When I started studying Carol Dweck's theory of growth mindset over a half-dozen years ago, I asked folks at the Growth Mindset podcast (https://bit.ly/48mGeVy) what companies or leaders most invest in a growth mindset. They said, "Microsoft. Their relatively new CEO Satya Nadella believes this could be their strategic competency."

I was surprised to hear this based on Microsoft’s reputation as a “know-it-all-culture” during the Bill Gates era of the business. As INC magazine outlined in a recent article, this wasn’t just about evolving the learning & development department or seeing this as a quick-fix corporate strategy. It was about psychologically transforming a company culture. I love this case study, especially as someone who’s written books about the subject (check out my “PEAK: How Great Companies Get Their Mojo from Maslow“).

Many companies are afflicted by a fixed mindset.
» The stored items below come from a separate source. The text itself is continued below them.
Computed values

compound & space group & case & theory & remark & result \\
\hline
O3-CoNaO2 & No. 166 & -1% equibiaxial strain in (0001) & PBEsol & - & E(ε) − E(0) 2.322 meV atom⁻¹ \\
AuNiCaSi2 & No. 119 & - & r²SCAN & - & volumetric mass density 6.894 g cm⁻³; mean nearest-neighbor separation 2.556 Å; cell parameter a 4.136 Å; c lattice constant 9.910 Å; average nearest-neighbor distance at the 4-coordinate Au site 2.437 Å \\
InZnAsSe & No. 160 & ε_biax = +1% in the (0001) plane, all other strains zero & r²SCAN & - & E(ε) − E(0) 2.090 meV atom⁻¹; mean in-plane stress σ∥ (positive = tensile) 1.357 GPa \\
Cd4SSe3 & No. 47 & keeping the Sn4SSe3 lattice & LDA & - & near-Fermi-level density of states (DOS, window half-width ≈ 0.2 eV) 0.394 states/eV per atom \\
PdTiGe & No. 189 & - & PET-MAD-S 1.6 (machine-learned potential) & - & formation enthalpy -0.71 eV per atom \\
AlGa4As3N2 & No. 5 & - & PBEsol+D3(BJ) & - & atomic volume 17.0 A^3/atom \\
CuAg2Pt3 & No. 164 & - & HSE06 & - & formation enthalpy -0.13 eV per atom \\
IrCoLa2Ge2 & No. 115 & - & BEEF-vdW & - & net magnetic moment μ 0.10 Bohr magnetons per atom \\
LaLuY2O6 & Pm & - & PBEsol & - & εs 20.7 \\
GaBP2 & No. 160 & +2% equibiaxial strain in (0001) & LDA & - & E(ε) − E(0) 9.168 meV atom⁻¹; mean in-plane stress σ∥ (positive = tensile) 4.617 GPa \\
CsRb2MgBr5 & Immm & - & r2SCAN+D3(BJ)-ATM & without LO-TO splitting & highest phonon wavenumber at q = 0 (without LO–TO splitting) 242 cm⁻¹ \\
D019 SnTi3 & No. 194 & - & HSE06 & without LO-TO splitting & highest phonon wavenumber at q = 0 (without LO–TO splitting) 283 cm⁻¹ \\
BaPBiO6 & P312 & - & PBEsol & - & εs 13.2 \\
Cd2Mg3O5 & No. 166 & - & HSE06 & - & computed Eg^dir 3.291 eV \\
Al2PtHf6 & No. 189 & -3% equibiaxial strain in (11-20) & HSE06 & - & atomic volume 19.6 A^3/atom \\
Zr3ScC & No. 221 & - & PBEsol & - & lowest ω_opt(Γ) (< 0 if imaginary) 136.8 cm⁻¹ \\
Hg4S2SeTe & No. 121 & - & HSE06 & - & formation enthalpy -0.23 eV per atom \\
O3-MoLiO2 & - & at 2 GPa & r²SCAN & - & atomic volume 8.8 A^3/atom \\
CuAgPtHf & No. 119 & - & r²SCAN & - & basal-plane ρλ 16.56 10⁻¹⁶ Ω m²; ρλ along the c-axis 38.34 10⁻¹⁶ Ω m² \\
B3As2Sb & P3m1 & -0.75% biaxial strain in the (10-10) plane & HSE06 & - & computed Eg^dir 2.262 eV \\
Al4N3Sb & No. 6 & - & GAM & doubtful: it relaxed to a cell whose proportions differ from the given one's by over 8% & atomic volume 15.7 A^3/atom \\
scheelite WSrO4 & No. 88 & uniaxial [110] strain of +1.5%, laterally clamped & r²SCAN & - & mean nearest-neighbor separation 1.919 Å; distance from tungsten to the closest atom in its first coordination shell 1.786 Å; longest W bond length in the first coordination shell 1.788 Å \\
CoB2O4 & C2/c & - & SCAN & not the ground state & largest atomic spin magnetic moment 2.705 μB \\
MgSc2O4 & No. 160 & - & MACE-MPA-0 (machine-learned potential) & - & C44 60.52 GPa; Poisson's ratio (Hill) 0.323; polycrystalline longitudinal elastic wave velocity vl 7.743 km s⁻¹; transverse elastic wave velocity in the polycrystal 3.959 km s⁻¹; Debye temperature ΘD from the average sound velocity 569.7 K \\
Ga2In5Sb3As4 & No. 160 & -3.6% [0001] uniaxial strain & r²SCAN & - & average lateral strain 0.902 % \\
A15 AlV3 & - & - & HSE12s & - & near-Fermi-level density of states (DOS, window half-width ≈ 0.2 eV) 0.658 states/eV per atom; spin polarization near the Fermi level -40.24 %; largest atomic spin magnetic moment 0.654 μB \\
CdSb2 & No. 98 & - & HSE06 & - & computed electronic band gap 0.37 eV \\
HfS2 & No. 166 & +1% [0001] uniaxial strain & r2SCAN+D3(BJ) & - & E(ε) − E(0) 0.144 meV atom⁻¹; uniaxial normal stress (compression negative) 0.315 GPa \\
Lu4Ba3O9 & No. 155 & ε_biax = +2% in the (0001) plane, all other strains zero & r²SCAN & without LO-TO splitting & highest phonon wavenumber at q = 0 (without LO–TO splitting) 657 cm⁻¹ \\
AlAuHf & No. 216 & - & r²SCAN & - & formation enthalpy -0.62 eV per atom \\
KGeAs & No. 156 & - & PBEsol & doubtful: the gap is so narrow that the bands may be inverted & directionally averaged hole effective mass (harmonic mean) 0.252 m_0 \\
Au3Sr & No. 166 & - & HSE06 & - & computed electronic band gap 0.00 eV \\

They see internal and external competition as a zero-sum game, albeit with a lot of financial zeros involved. As a leader with a fixed mindset, you’re supposed to optimize your fixed capacity of potential and prove yourself by winning at all costs. But shifting a cultural and personal mindset to a growth mindset means you’re focused on improving yourself (not proving) and learning (not winning). Seeing yourself and your company as a work-in-progress, open to taking calculated risks, that is, learning from mistakes, sounds so obvious but is relatively unusual in the CYA (“Cover Your Ass”) corporate world. 

Recently, Microsoft surpassed Apple as the world’s most valuable publicly traded company. As I’ve been saying for a couple of decades now, the best leaders aren’t experts at B2B, B2C, or D2C; they’re H2H. They have the emotional intelligence to understand that Human-to-Human relations can’t be found on a balance sheet, yet they are a company’s most valuable intangible asset.